In our last post we discussed the decision of where to play to generate a desired level of growth. Today we look at how to win where we decided to play as the next definition the Growth Strategy must make.


Can We Win?

It is very tempting to start the definition of how to win with our own offering: the list of products and services we sell and deliver today. But this will lead us to address problems we believe customers have just because our offering could solve them.


Instead, one must start with the customer and work backwards from there. This also implies that one must determine how to win for every single Target Market Segment (TMS) they plan to address as TMS can vary widely in technology adoption stage, strategic priorities, compliance, and engagement models.


A Disruptor’s innovative offering might already be in the mainstream market for startups, but still sit in the early-market for enterprise customers. Publicly traded companies must meet stricter compliance and governance rules compared to privately held SMBs. Customers in the banking industry are subject to banking regulation customers in other industries are not.

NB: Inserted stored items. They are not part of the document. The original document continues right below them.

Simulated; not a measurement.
{"material": "amorphous Ge₄₉In₂₀Se₃₁", "nominal_atomic_percent": {"Ge": 49.0, "In": 20.0, "Se": 31.0}, "how_its_cells_were_made": "A learned potential (a NEP) cooled 6 melts of about 100 atoms (starting temperature 1200 K) at 0.7 K/ps, under 0.3 GPa, and another, PET-MAD, annealed them. VASP, in r²SCAN+rVV10 without spin, then relaxed each glass's atoms and volume at 0 K. The melts were cooled under a load, which was chosen to bring six trial glasses near their measured densities. So fast a quench leaves more disorder than a real glass has, and the composition may really crystallise or unmix.", "cell": "Number 1 of 6. One cell's values scatter about the glass's.", "atoms_in_the_cell": {"Ge": 49, "In": 20, "Se": 31}, "structure": {"method": "A learned potential's quench, last relaxed in r²SCAN+rVV10 by our DFT code.", "cubic_cell_side_angstrom": 13.713, "positions_angstrom": {"Ge": [[4.57, 5.24, 6.65], [0.53, 5.67, 9.91], [5.13, 9.19, 10.88], [13.61, 11.79, 11.39], [1.21, 9.98, 6.97], [8.71, 11.41, 12.23], [4.33, 1.14, 10.84], [4.34, 12.64, 7.38], [1.5, 9.47, 9.41], [5.53, 2.89, 9.66], [8.5, 11.85, 6.83], [10.39, 2.56, 4.45], [1.84, 2.93, 7.77], [9.23, 4.95, 7.03], [4.08, 7.6, 7.07], [1.05, 1.13, 9.19], [0.81, 2.02, 11.49], [6.82, 13.54, 0.3], [3.73, 4.94, 12.46], [2.24, 11.54, 10.74], [3.03, 13.37, 9.36], [6.8, 10.0, 9.34], [13.43, 8.0, 10.39], [2.56, 11.78, 5.96], [5.9, 0.43, 3.75], [6.45, 8.21, 12.74], [2.69, 1.94, 5.63], [2.99, 2.52, 12.49], [2.93, 5.74, 10.29], [8.79, 8.5, 9.23], [8.42, 6.93, 12.02], [10.15, 10.17, 5.97], [4.96, 0.91, 6.1], [3.97, 10.61, 4.36], [10.18, 5.09, 4.7], [7.4, 12.14, 10.31], [12.7, 10.37, 5.75], [8.67, 1.48, 8.23], [9.28, 12.93, 8.96], [3.49, 7.98, 9.48], [0.57, 7.99, 12.81], [3.1, 4.27, 4.83], [5.42, 9.07, 5.62], [5.71, 13.09, 11.79], [6.49, 2.29, 7.5], [6.17, 10.88, 7.16], [4.25, 11.14, 12.09], [3.72, 4.17, 8.68], [6.87, 4.33, 6.2]], "In": [[12.96, 1.94, 2.06], [2.64, 6.6, 0.59], [7.04, 3.88, 3.55], [6.27, 4.13, 11.94], [1.48, 7.96, 3.07], [12.44, 7.32, 7.19], [11.76, 11.19, 9.13], [11.77, 11.03, 1.34], [1.0, 13.65, 4.82], [8.32, 1.49, 2.43], [3.9, 2.49, 1.25], [10.81, 7.89, 11.15], [2.29, 13.04, 0.36], [7.71, 8.18, 4.57], [4.82, 10.53, 0.94], [0.51, 4.8, 4.16], [10.84, 0.61, 10.91], [12.44, 4.77, 0.14], [10.15, 5.2, 9.68], [10.25, 12.93, 3.3]], "Se": [[9.17, 2.64, 10.35], [12.27, 12.71, 5.68], [13.03, 0.4, 12.6], [8.6, 6.14, 3.14], [3.56, 0.45, 2.73], [7.53, 6.43, 9.76], [0.51, 10.37, 13.43], [0.18, 13.29, 2.3], [5.92, 11.62, 3.38], [10.38, 2.68, 7.0], [9.44, 9.99, 3.69], [5.17, 7.82, 1.04], [13.02, 3.99, 11.3], [12.56, 0.41, 8.78], [9.33, 8.0, 6.83], [13.17, 9.71, 3.49], [0.88, 4.02, 1.5], [12.87, 2.52, 4.67], [10.84, 2.93, 0.98], [9.3, 13.49, 13.28], [8.41, 13.63, 5.32], [12.1, 7.31, 0.11], [8.43, 4.91, 13.18], [10.85, 10.47, 12.01], [1.85, 7.83, 5.98], [7.57, 10.08, 0.2], [6.39, 2.27, 0.28], [0.04, 4.63, 7.79], [12.17, 6.45, 4.43], [2.6, 10.39, 2.4], [4.37, 4.65, 2.78]]}}, "density": {"method": "The volume that VASP's r²SCAN+rVV10 gave after the learned potential's quench.", "known_error": "It was about 4% under the measured density in 32 chalcogenide glasses and films.", "g_per_cm3": 5.35}, "thermal_conductivity": {"method": "Calculated by the harmonic theory of Allen and Feldman, in r²SCAN+rVV10 without spin, by our plane-wave PAW DFT code. That relaxed the cell's atoms again at its volume, to 0.003 eV/Å, and found its force constants by perturbation theory, at 300 eV and Γ. They were interpolated to 4×4×4 wavevectors. The long-ranged forces of the Born charges are left out in this cell, where the filled and empty levels at that k-point, which may be a defect's, lie within 0.5 eV, and the levels there are smeared by 0.05 eV. A mode's diffusivity sums its couplings to the others by the heat flux, and we gave that sum's delta function a Gaussian's standard deviation of 0.42 meV, which is four spacings of the lower half of the modes. The modes have Bose–Einstein statistics, and the structure is frozen at every temperature. Anharmonicity, the long free paths of sound waves, any electrons' heat and a film's interfaces are left out.", "known_error": "It usually reads low, and it failed its check on changes. For about 35 chalcogenide glasses and films at room temperature, it gave a median of about 0.75 of the measured value, and 0.6 to 1.15 for eight in ten. Most bulk selenides read about 0.7, as did Ge₂Sb₂Te₅, the best-measured film, while one laboratory's films and two Te-rich glasses mostly read high. It followed the changes among bulk Ge–Ga–Se glasses, but among like tellurides it did worse than assuming none. Other temperatures are unchecked, and many such glasses soften or crystallise below 600 K.", "at_300_k_w_per_m_k": 0.225, "along_x_y_and_z_at_300_k_w_per_m_k": [0.241, 0.227, 0.206], "by_temperature_w_per_m_k": {"100 K": 0.196, "150 K": 0.212, "200 K": 0.219, "250 K": 0.223, "300 K": 0.225, "400 K": 0.227, "500 K": 0.228, "600 K": 0.228}}, "run_times": ["r²SCAN+rVV10 relaxation, perturbation theory and Allen–Feldman sums in our DFT code (100 atoms): 914 s on 16 vCPUs (AMD EPYC)."]}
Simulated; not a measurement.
{"formula": "Ba3Sr4O7", "space_group": "Immm", "property": "point defect", "of": {"defect": "K on Ba's site", "site": ["Ba", "4i", 0, 0, 0.1451]}, "method": {"name": "r²SCAN supercell at one k-point, searched from several starting structures in PBEsol, corrected for its size, and set against HSE06's band edges", "program": "VASP 6.6.1, with our DFT code for the band edges and the permittivity, and pydefect 0.10.1 for the correction", "known_error": "Twenty-four acceptors' levels were 0.26 eV from measured ones on average, and mostly too deep, and localised holes were up to 0.8 eV too deep; formation energies were 0.5 eV off for Schottky and Frenkel pairs, nearly all in halides, and a like calculation of neutral oxygen vacancies was 0.8 eV off."}, "notes": ["Charges from +1 to −1 were calculated, in a supercell of 84 atoms whose images lie 11.3 Å apart. There, at one mean-value k-point, away from Γ, VASP relaxed eleven defect structures with PBEsol, and then, with r²SCAN, the best at each charge that the defect held. A relaxation stops, often at its first step in the second functional, once it is predicted to gain under 4 meV more in the first or 8 meV in the second, and that gain is counted. One that runs out of steps may have up to 50 meV left. The size correction (after Kumagai and Oba) uses a static permittivity of 28 to 43 by axis. Of two sites it is on the one that is lowest at a charge of −1, by 0.07 eV in PBEsol. Its other charges were started only there, and on another site its levels may differ.", "The remaining notes are on the crystal's structure and ground state.", "The gap in r²SCAN is typically 20 to 30% too narrow, by our tests."], "caution": "Some of these results are doubtful; see the notes after them.", "values": {"host_band_gap_eV": 3.86, "stable_charges": [0, -1], "further_charges_may_be_stable": true, "transition_levels": [{"charges": "0/-1", "above_valence_band_eV": 0.57, "below_conduction_band_eV": 3.29, "kind": "hole localised at the defect"}], "formation_energy_with_fermi_level_at_valence_band_top_eV": {"+1": 0.96, "0": 0.51, "-1": 1.08}, "formation_energy_with_fermi_level_in_mid_gap_eV": -0.85, "growth_for_these_energies": {"favours_the_defect": "most", "chemical_potentials_from_elements_at_0_K_eV": {"K": -1.26, "Ba": -4.42}, "in_equilibrium_with": ["the phases into which the crystal would decompose, in its place", "solid BaO from the Materials Project", "solid K₂O₂ from the Materials Project"]}, "unpaired_electrons": {"0": 1, "-1": 0}, "capture_of_a_carrier": {"charge_before": 0, "captures": "electron", "zero_phonon_line_eV": 3.29, "relaxation_energy_eV": 0.76, "mean_phonon_energy_meV": 41, "huang_rhys_factor": 18.5, "classical_barrier_to_nonradiative_capture_eV": 2.11, "emission_peak_if_radiative_eV": 2.53, "emission_width_at_300_K_eV": 0.51}}, "structure": {"cell": {"a": 3.763, "b": 5.336, "c": 26.466}, "sites": [["Ba", "2a", 0, 0, 0], ["Ba", "4i", 0, 0, 0.1451], ["Sr", "4i", 0, 0, 0.2852], ["Sr", "4i", 0, 0, 0.4282], ["O", "2d", 0.5, 0, 0.5], ["O", "4j", 0.5, 0, 0.0735], ["O", "4j", 0.5, 0, 0.2221], ["O", "4j", 0.5, 0, 0.3597]], "relaxed_in": "r²SCAN", "starting_structure": "a calculated one from the Materials Project"}, "ground_state": {"method": "r²SCAN", "program": "our DFT code", "energy_above_hull_meV_per_atom": 36, "magnetic_order": "none"}, "notes_on_the_results": {"notes": ["Aligned by the mean electrostatic potential, HSE06's valence-band top lies 0.75 eV below r²SCAN's, and its conduction-band bottom 0.33 eV above r²SCAN's, whose gap is 2.78 eV with the supercell's settings. Unless it is said below, a deep level stays put while those edges move, so its depth changes by that edge's shift.", "At the level (0/−1) the hole is localised on a pair of O that were 5.30 Å apart. Its energy is taken from the orbital that it empties, in the distorted cell with that orbital filled, since r²SCAN would spread it out, and moves with the valence-band top from r²SCAN to HSE06. It isn't known whether the defect can turn positive, since no starting structure put a second hole into the first one's distortion.", "At a charge of −1, it has 6 O at 2.72 to 2.84 Å, where Ba had 6 O at 2.67 to 2.77 Å. At a charge of 0 the defect has the localised hole. It is shared by two O, which close from 5.30 to 5.13 Å and hold 56% and 23% of its orbital.", "At a charge of +1 it or the atoms near it can rearrange, but the best such structure that was found misses being stable by 0.46 eV where it comes nearest: it has 5 O at 2.44 to 2.97 Å, where Ba had 6 O at 2.67 to 2.77 Å (of which 1 O is now 2.99 Å away), and lies 0.4 Å off the site, and one O atom has moved 2.1 Å off its site, and two O have formed a bond of 1.51 Å.", "These energies put the crystal 36 meV per atom above its competing phases of other formulas, so it is taken as level with them, which narrows the chemical potentials' range or fixes them.", "At a charge of 0 the defect can capture an electron from the conduction-band bottom, which frees 3.29 eV. The atoms then move, by 2.3 amu^½ Å in mass-weighted distance, and give 0.76 eV to phonons, so the emission peaks at 2.53 eV. Of that relaxation, 0.38 eV is the correction for the cell's size, mostly for the ions' polarisation beyond it. The motion and its forces are only those within the cell. By the forces that set off that motion, the phonons' mean energy is 41 meV, and so the Huang–Rhys factor is 18. That makes the band 0.42 eV wide at half its height in the cold, and 0.51 eV at 300 K. The two states' parabolas cross 2.1 eV up, which is the classical barrier to capture without light. Any error in HSE06's gap passes into these energies. Stiff modes rule the phonons' mean energy, so the Huang–Rhys factor is a lower bound. In our tests in GaN, this method's emission peaks were 0.15 to 0.9 eV too low.", "By this method a hole also traps itself in the perfect crystal, by 0.36 eV, so no more than the rest of its depth binds it to the defect.", "O₂ is taken as no richer than at 1000 K and 1 bar, and all else is at 0 K. With the Fermi level less than 2.78 eV below the conduction-band bottom its energy is below zero, so it would form until it had pushed the Fermi level back.", "Only the nearest neighbours are listed, so longer bonds may be left out. HSE06 often makes so wide a gap too narrow, by a few tenths of an eV or, in the widest, by over 2 eV, so levels may lie further from one edge or both than is given, and one just inside the true gap may be missed. The edges' error also passes into the formation energies of charged states, and of those with a shallow or localised carrier."]}, "run_times": {"this_property": ["Our DFT code, r²SCAN single point (14 atoms, 48 k-points): 7 s on 4 vCPUs (Intel Xeon 6975P-C).", "Our DFT code, HSE06 single point with band energies (14 atoms, 49 k-points, bands at 3 k-points): 86 s on 16 vCPUs (AMD EPYC).", "Our DFT code, r²SCAN single point with band energies (14 atoms, 120 k-points, bands at 4 k-points): 12 s on 4 vCPUs (Intel Xeon 6975P-C).", "Our DFT code, r²SCAN DFPT Γ-point phonons, permittivity and Born charges with their ground state (14 atoms, 49 k-points, further k-points of its own for the field's response): 91 s on 4 vCPUs (Intel Xeon 6975P-C).", "pydefect, finite-size charge corrections, 17 runs: 2 to 7 s each on 4 vCPUs, summing to 55 s.", "Its runs, timed or not, include those on the perfect crystal, and any on an element, but not those behind its hull of competing phases."]}}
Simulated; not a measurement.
{"formula": "Cu2ZnSiS4", "space_group": "Pc", "property": "infrared spectrum", "method": {"name": "r²SCAN, from the harmonic vibrations at Γ and the Born charges", "program": "dft", "known_error": "In our tests of r²SCAN on 200 measured infrared and Raman lines of 41 crystals, half of the frequencies were within 1.6% and nine in ten within 7%, soft ones worst, but no intensity was compared with a measurement."}, "notes": ["By symmetry, the optical modes are 22A′ + 23A″, seen in both Raman and infrared spectra.", "The lines are at their harmonic, transverse frequencies. Stability away from Γ wasn't calculated. Only some are described one by one, mostly the strongest. Intensities are areas, averaged over directions and for a mole of the formula as it's written. A relative one has the largest as 100. Brackets give the direction of the field that is absorbed. Only the main shares of the kinetic energy are given. A line with no motion named may still stretch bonds.", "The remaining notes are on the crystal's structure and ground state.", "r²SCAN puts Cu's and Ag's filled d levels too high, so such a compound's gap is typically 0.6 to 1.1 eV too narrow, and can close."], "caution": "Some of these results are doubtful; see the notes after them.", "values": {"infrared_active_lines": 45, "strongest_line_cm-1": 495, "its_intensity_km_per_mol": 395, "total_intensity_km_per_mol": 2181, "highest_polar_longitudinal_frequency_cm-1": 530, "lines": [{"frequency_cm-1": 70, "symmetry": "A″ (∥ b)", "relative_intensity": 0, "raman_active": true, "kinetic_energy": "Cu 53%, Zn 25%, S 21%"}, {"frequency_cm-1": 196, "symmetry": "A″ (∥ b)", "relative_intensity": 20, "raman_active": true, "kinetic_energy": "S 42%, Zn 24%, Cu 17%"}, {"frequency_cm-1": 318, "symmetry": "A′ (⊥ b)", "relative_intensity": 30, "raman_active": true, "kinetic_energy": "S 80%"}, {"frequency_cm-1": 336, "symmetry": "A′ (⊥ b)", "relative_intensity": 16, "raman_active": true, "kinetic_energy": "S 86%"}, {"frequency_cm-1": 486, "symmetry": "A′ (⊥ b)", "relative_intensity": 93, "raman_active": true, "kinetic_energy": "Si 60%, S 40%", "motion": "stretches Si–S"}, {"frequency_cm-1": 491, "symmetry": "A′ (⊥ b)", "relative_intensity": 77, "raman_active": true, "kinetic_energy": "Si 61%, S 39%", "motion": "stretches Si–S"}, {"frequency_cm-1": 495, "symmetry": "A′ (⊥ b)", "relative_intensity": 100, "raman_active": true, "kinetic_energy": "Si 59%, S 41%", "motion": "stretches Si–S"}, {"frequency_cm-1": 499, "symmetry": "A″ (∥ b)", "relative_intensity": 40, "raman_active": true, "kinetic_energy": "Si 61%, S 39%", "motion": "stretches Si–S"}, {"frequency_cm-1": 504, "symmetry": "A″ (∥ b)", "relative_intensity": 50, "raman_active": true, "kinetic_energy": "Si 61%, S 38%", "motion": "stretches Si–S"}, {"frequency_cm-1": 511, "symmetry": "A″ (∥ b)", "relative_intensity": 27, "raman_active": true, "kinetic_energy": "Si 63%, S 37%", "motion": "stretches Si–S"}], "all_absorbing_lines_cm-1": [70, 73, 74, 80, 89, 91, 94, 99, 109, 114, 116, 119, 127, 128, 143, 176, 176, 196, 201, 212, 222, 251, 256, 261, 269, 283, 285, 288, 290, 291, 295, 314, 318, 323, 327, 336, 342, 385, 385, 486, 491, 495, 499, 504, 511], "their_relative_intensities": [0, 0, 0, 0, 0, 0, 0, 0, 0, 1, 0, 0, 1, 1, 0, 0, 11, 20, 8, 7, 0, 0, 0, 0, 4, 7, 3, 8, 2, 7, 6, 3, 30, 14, 3, 16, 10, 1, 0, 93, 77, 100, 40, 50, 27]}, "structure": {"cell": {"a": 6.111, "b": 6.368, "c": 9.575, "beta": 129.64}, "sites": [["Cu", "2a", 0, 0.154, 0], ["Cu", "2a", 0.2452, 0.3287, 0.7503], ["Zn", "2a", 0.7465, 0.3254, 0.2463], ["Si", "2a", 0.5031, 0.1733, 0.4987], ["S", "2a", 0.1562, 0.1751, 0.503], ["S", "2a", 0.376, 0.3298, 0.2584], ["S", "2a", 0.6206, 0.1424, 0.9944], ["S", "2a", 0.8623, 0.3262, 0.7395]], "relaxed_in": "r²SCAN", "starting_structure": "a calculated one from the Materials Project"}, "ground_state": {"method": "r²SCAN", "program": "dft", "energy_above_hull_meV_per_atom": 0, "magnetic_order": "none"}, "notes_on_the_results": {"notes": ["The second strongest line, at 486 cm⁻¹, is 93% as strong as the strongest, so a small error could make them change places.", "The Born charges, as means over directions and each element's atoms, are 0.62 for Cu, 2.08 for Zn, 2.93 for Si and −1.56 for S."]}, "run_times": {"this_property": ["r²SCAN DFPT Γ-point phonons, permittivity and Born charges with their ground state (16 atoms, 54 k-points, 360-point k-mesh for the field's response in a reduced basis): 14 min on 16 vCPUs (AMD EPYC)."]}}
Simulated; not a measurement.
{"formula": "La6Co2Sn", "space_group": "C2/m", "property": "relaxed structure and formation energy", "method": {"name": "r²SCAN", "program": "dft", "known_error": "On alloys and other crystals with few anions or none in our tests, it missed measured formation enthalpies by 0.05 eV per atom and volumes by 1.5% on average. Its competing phases and elements may have used any of our builds. Put on one zero, their energies agreed within 0.13 meV per atom in nine of ten, but about one magnetic run in fifty ended in another state."}, "notes": ["DFT took every step of the relaxation. No distortion of lower symmetry was looked for, except any that an order of spins or orbitals brings, so the crystal may be unstable against one.", "The values with spin–orbit coupling rest on a further run, with no atom moved. All the others leave it out.", "The hull is built from a list of measured and predicted phases of these elements, in the same method. Most of those were relaxed by a learned potential and then loosely by DFT, which in a few left the potential's cell as it was.", "In our tests the cohesive energies of 22 transition metals missed by 0.4 eV per atom on average, and a compound carries its elements' errors in proportion.", "The states at the Fermi level are averaged over about 0.1 eV.", "A label such as La1 counts that element's sites, in the structure's order.", "The formation energy is relative to double hcp La, ferromagnetic fcc Co (lower in r²SCAN than its usual form) and grey Sn.", "r²SCAN puts the magnetic metals Cr, Fe and Co too low in energy beside many of their compounds, so one that has been made can seem unstable, most of all where that element is among its competing phases. In our tests, the formation energies of CoSb, Co₂P, Zr₂Co, HfCo₂, FeGe, FeSi and Cr₃Si lay about 0.1 to 0.2 eV per atom above measured ones, but those of Pt's alloys with Cr or Fe (CrPt₃, FePt, FePt₃ and Fe₃Pt) lay about as far below. r²SCAN puts grey tin, the reference for Sn, about 0.1 eV per atom too far below white tin, the metal (against the real difference in Mehl et al., arXiv:2010.07168). So a metal's formation energy can be about 0.1 eV too high for each Sn atom, as our fit to measured intermetallics also finds, with a wide scatter. That changes its energy above the hull only where elemental Sn is a competing phase."], "caution": "Some of these results are doubtful; see the notes after them.", "values": {"formation_energy_eV_per_atom": -0.216, "energy_above_hull_meV_per_atom": 79, "cohesive_energy_eV_per_atom": 4.25, "band_gap_eV": 0.0, "states_at_fermi_level_per_eV_per_atom": 0.73, "unenhanced_sommerfeld_coefficient_mJ_per_K2_per_mol_of_atoms": 1.73, "density_g_per_cm3": 6.81, "volume_Å3_per_atom": 28.99, "magnetic_order": "none", "formation_energy_with_spin_orbit_eV_per_atom": -0.216, "band_gap_with_spin_orbit_eV": 0.0, "states_at_fermi_level_with_spin_orbit_per_eV_per_atom": 0.74, "dimensions_of_bonding": 3, "is_polar": false, "nearest_neighbours_Å": {"La–Co": 2.24, "La–La": 2.98, "La–Sn": 3.3}, "neighbours": {"La1": "9 La (4 at 2.98 to 3.33 and 5 at 3.88 to 3.91 Å), 4 Co (2 at 3.28, 1 at 3.29 and 1 at 3.36 Å) and 1 Sn at 3.30 Å", "La2": "1 Co at 2.24 Å, 3 Sn (2 at 3.48 and 1 at 3.52 Å) and 5 La (2 at 3.88, 2 at 3.89 and 1 at 3.91 Å)", "La3": "4 Co (1 at 2.68, 2 at 3.18 and 1 at 3.48 Å) and 8 La (4 at 3.20 to 3.46 and 4 at 3.88 to 3.89 Å)", "Co": "9 La (1 at 2.24, 1 at 2.68 and 7 at 3.18 to 3.48 Å, the nearest two 156° apart)", "Sn": "8 La (2 at 3.30, 4 at 3.48 and 2 at 3.52 Å) [cube]"}, "shortest_distances_of_other_pairs_Å": {"Co–Co": 3.75}, "lowest_mixture_of_other_formulas": [{"formula": "La5CoSn2", "space_group": "Pbam", "share_of_atoms": 0.444, "formation_energy_eV_per_atom": -0.593, "structure_is_by_analogy": true}, {"formula": "La4Co", "space_group": "I4_1/amd", "share_of_atoms": 0.37, "formation_energy_eV_per_atom": -0.05, "structure_is_from": "Alexandria"}, {"formula": "LaCo", "space_group": "P6_3/mmc", "share_of_atoms": 0.185, "formation_energy_eV_per_atom": -0.07, "structure_is_from": "our own calculations"}], "energy_above_that_mixture_meV_per_atom": 79}, "structure": {"cell": {"a": 9.958, "b": 5.604, "c": 9.419, "beta": 96.95}, "sites": [["La", "4i", 0.0411, 0, 0.3533], ["La", "4i", 0.3166, 0, 0.8703], ["La", "4i", 0.3634, 0, 0.3674], ["Co", "4i", 0.2872, 0, 0.6311], ["Sn", "2a", 0, 0, 0]], "relaxed_in": "r²SCAN", "before_relaxation": {"source": "a calculated one from the Alexandria database", "space_group": "C2/m", "cell": {"a": 10.276, "b": 5.42, "c": 9.314, "beta": 97.05}, "sites": [["La", "4i", 0.0563, 0, 0.3567], ["La", "4i", 0.3089, 0, 0.8741], ["La", "4i", 0.3742, 0, 0.3547], ["Co", "4i", 0.2769, 0, 0.6186], ["Sn", "2a", 0, 0, 0]]}}, "notes_on_the_results": {"notes": ["Started from a learned potential's guess instead, DFT relaxes the crystal into another form, which isn't clearly lower.", "Another structure of this formula, one built by analogy with a form of Tb₆Co₂Sn, in space group Immm, lies 25 meV per atom below the crystal. That structure has a formation energy of −0.241 eV per atom and 29.3 Å³ per atom, and is listed with 18 atoms in its primitive cell. On its own mesh of k-points, that structure's gap is zero in r²SCAN.", "No lower state came from starting with parallel or opposed spins."]}, "run_times": {"relaxation_and_ground_state": ["The learned potential PET-OMat, first guess at the structure, which DFT may not use (9 atoms): 7 s on 4 vCPUs (AMD EPYC).", "r²SCAN single point, 10 runs (9 atoms): from 15 s (180 k-points, light settings) to 61 s (50 k-points, spin-polarised) on 4 vCPUs (Intel Xeon), summing to 6.0 min.", "r²SCAN single point, 22 runs: from 10 s (9 atoms, 450 k-points) to 1.9 min (18 atoms, 120 k-points, spin-polarised, light settings) on 16 vCPUs, summing to 14 min.", "r²SCAN relaxation, 5 runs: from 18 s (9 atoms, 160 k-points, 9 steps) to 86 s (18 atoms, 80 k-points, spin-polarised, 7 steps) on 16 vCPUs, summing to 3.5 min.", "r²SCAN single point with band energies (9 atoms, 180 k-points, bands at 234 k-points): 9 s on 16 vCPUs (AMD EPYC).", "r²SCAN single point with density of states (9 atoms, 75 k-points, 600-point k-mesh for the density of states): 15 s on 16 vCPUs (Intel Xeon).", "r²SCAN+SOC single point with density of states (9 atoms, 75 k-points, 600-point k-mesh for the density of states): 71 s on 16 vCPUs (Intel Xeon).", "Together these used 5.4 vCPU-hours."]}}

So, to define how to win the Disruptor must work backwards from the Ideal Customer Profile (ICP) within the TMS and determine:

  1. What does it take to have Product Market Fit?

  2. What is the appropriate Go-to-Market Model?

  3. In case they plan to work with partners, what are the criteria for Ecosystem Fit?

  4. What is the value stage they will offer to the TMS (commodity, product, solution, or strategic alliance)?


In Disruption Selling we use a Maturity Model to answer these questions.

For every TMS we first analyze the adoption stage the market is in. The TMS’ adoption stage determines the required Offering Maturity Level. Assessing the current level informs whether the Offering already meets the TMS’ expectations or whether there is a gap the Disruptor must close.


The Offering Maturity level must be matched by the Disruptor’s Organization Maturity and also here assessing the current level informs whether there is a gap they must close.


Preparing to Win

For TMS for which the Disruptor lacks Offering or Organization Maturity they must define the required improvements, allocate ownership of these improvements within their organization, and determine a realistic timeline for achieving them.


For example, they will assign ownership for achieving Go-to-Market Fit (Level 2) to Account Management and for achieving Ecosystem Fit (Level 3) to Partner Management.

Allocating Resources

The planned Offering Maturity Levels define the setup of the Portfolio Teams the TMS are assigned to,  e.g., only if the Disruptor already has Go-to-Market Fit (Offering Maturity Level 2) and plans to establish Ecosystem Fit (Level 3) they will assign Partner Managers to the Portfolio Team in charge of the TMS.

As a result the Growth Strategy defines a total number of headcount by roles as input for the Sales and Marketing Plan to further refine it.


Summary

By now the Growth Strategy has defined


  1. The aspired overall growth rate;

  2. The TAM and the TMS to address;

  3. The overall Go-to-Market motion; and

  4. The total resources by role allocated to the TMS


as input for the Sales and Marketing Plan.

Next, the Sales and Marketing Plan must translate these parameters into

  1. Actionable sales and marketing activities;

  2. Key metrics for managing execution; and

  3. Monitoring and reviews of execution.